A ball is thrown vertically upwards with a velocity of `25 ms^(-1)` from the top of a tower of height 30m . How long will it travel before it hits ground

To solve the problem of how long the ball will take to hit the ground after being thrown upwards from the top of a tower, we can use the equations of motion.
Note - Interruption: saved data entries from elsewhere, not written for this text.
DFT results

With WC, we obtain for Rh8Al5Ga3 (R3) (remark: doubtful: it includes the strain energy of another functional's geometry) an energy relative to the P1 ordering with 58% unlike pairs of -0.533 meV atom⁻¹.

Computed values

Formula & Symmetry & Functional & Result \\
\hline
hexagonal Zr$_{3}$C$_{2}$Bi & P6$_{3}$/mmc & r2SCAN & density 8.33 g/cm3; energy above the convex hull of competing phases -11 meV per atom; crystal binding energy relative to isolated atoms 6.62 eV/atom; D(E$_{F}$) 0.32 per eV per atom \\
monoclinic KTa$_{2}$Te$_{4}$ & C2/m & vdW-DF3-opt2 & density 7.38 g/cm3; energy above the convex hull of competing phases -9 meV per atom; D(E$_{F}$) 0.48 per eV per atom \\
CaCo2O4 & Pnma & r2SCAN+rVV10 & density 5.71 g/cm3; energy above the convex hull of competing phases -21 meV per atom; crystal binding energy relative to isolated atoms 5.32 eV/atom \\
TlAgS & Pnma & r2SCAN+rVV10 & density 8.56 g/cm3; energy above the convex hull of competing phases 3 meV per atom; crystal binding energy relative to isolated atoms 3.13 eV/atom \\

Here’s a step-by-step solution: ### Step 1: Identify the given data - Initial velocity of the ball, \( u = 25 \, \text{m/s} \) (upwards) - Height of the tower, \( h = 30 \, \text{m} \) (downwards) - Acceleration due to gravity, \( g = 9.81 \, \text{m/s}^2 \) (downwards) ### Step 2: Define the displacement Since the ball is thrown upwards and then falls down to the ground, the total displacement when it hits the ground will be the height of the tower, which is \( -30 \, \text{m} \) (negative because it is downward). ### Step 3: Use the equation of motion We can use the second equation of motion: \[ s = ut + \frac{1}{2} a t^2 \] where: - \( s \) is the displacement, - \( u \) is the initial velocity, - \( a \) is the acceleration (which will be \( -g \) since it acts downward), - \( t \) is the time. Substituting the known values: \[ -30 = 25t - \frac{1}{2} (9.81) t^2 \] ### Step 4: Rearranging the equation Rearranging gives us: \[ \frac{1}{2} (9.81) t^2 - 25t - 30 = 0 \] Multiplying through by 2 to eliminate the fraction: \[ 9.81 t^2 - 50t - 60 = 0 \] ### Step 5: Using the quadratic formula This is a quadratic equation in the form \( at^2 + bt + c = 0 \), where: - \( a = 9.81 \) - \( b = -50 \) - \( c = -60 \) Using the quadratic formula: \[ t = \frac{-b \pm \sqrt{b^2 - 4ac}}{2a} \] Substituting the values: \[ t = \frac{-(-50) \pm \sqrt{(-50)^2 - 4 \cdot 9.81 \cdot (-60)}}{2 \cdot 9.81} \] \[ t = \frac{50 \pm \sqrt{2500 + 2352.4}}{19.62} \] \[ t = \frac{50 \pm \sqrt{4852.4}}{19.62} \] Calculating the square root: \[ t = \frac{50 \pm 69.7}{19.62} \] ### Step 6: Calculate the two possible values for \( t \) Calculating the two possible values: 1. \( t = \frac{50 + 69.7}{19.62} \approx 6.1 \, \text{s} \) 2. \( t = \frac{50 - 69.7}{19.62} \) (this will yield a negative value which is not physically meaningful) ### Step 7: Conclusion The only valid solution is: \[ t \approx 6.1 \, \text{s} \] Thus, the ball will take approximately **6.1 seconds** to hit the ground. ---